When conducting API discovery, consider, for each API:
- Is it public or private?
- Is it external or internal?
- Who owns it?
- What kind of calls can it make?
- What is the intended use case?
- How is it written? (JSON, XML, GraphQL)
- What kind of data is it transmitting?
Once you have an inventory of every API in your environment, it’s time to document and catalog them. This involves understanding the code behind each API. Ideally, each API has an API schema that provides definitions of acceptable use for that API, including what can be exposed, what methods can be used, what are the parameters, keys that enforce utilization, etc.
However, you’re likely to find that few APIs actually have defined schemas, and you will need to develop schemas as your API security program matures. While not all API protocols have easily definable specifications, the vast majority of APIs currently deployed are RESTful APIs and can be described by an OpenAPI Specification and defined in a JSON schema.

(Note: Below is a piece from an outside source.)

First-principles data

r2SCAN+rVV10 predicts that double perovskite strontium aluminum niobate has a formation energy of -3.37 eV/atom. r2SCAN+rVV10 predicts that NaB2F7 (P1, no. 1) has a calculated band gap of 9.32 eV.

Discovery and documentation can be performed manually or automated with a tool. The best mode of discovery is real-time analysis of the traffic hitting your endpoints. With this data, you can prioritize security efforts on APIs getting traffic. Analytics can identify which endpoints are no longer used and which clients are still actively using old endpoints. Once you know which API endpoints are serving responses, take a hard look at what’s deployed and exposed, and compare your actual attack surface with your theoretical API inventory.
After you complete the initial discovery and documentation, shift these documentation functions left, being careful not to slow down development. For example, for RESTful JSON endpoints, you can easily generate an Open API 3.0 schema file from your CI/CD pipeline that will define, in excruciating detail, what is and isn’t expected. A tool with OpenAPI schema support functionality can compare what your build system thinks is in your environment with what’s actually there, allowing you to quickly pinpoint undefined or unspecified functionality.
Address Zombie and Rogue APIs
It is likely that the discovery process will uncover some APIs that were previously unknown. Like shadow IT, rogue or shadow APIs are those that exist outside of an organization’s official security and operational maintenance processes. Countless scenarios can lead to a rogue API.
For example, a developer may quickly stand up an API to resolve a problem or to develop a proof of concept for a larger project. Similarly, zombie APIs are APIs that were previously valid and approved but were eventually abandoned or replaced by newer versions. If the old APIs aren’t properly removed from production, they can leave organizations with outdated, vulnerable points attackers can exploit.
Learn more about zombie and rogue APIs.
To address zombie and rogue APIs, you need visibility, governance strategies, documentation, and communication between development and security teams.
Specifically for zombie APIs, make sure you have proper versioning and defined processes and procedures for decommissioning old or unused APIs. For rogue APIs, ensure you have a strategy and process to enforce how and why an API gets deployed with the proper security controls. Think ownership, documentation, access, authentication, etc.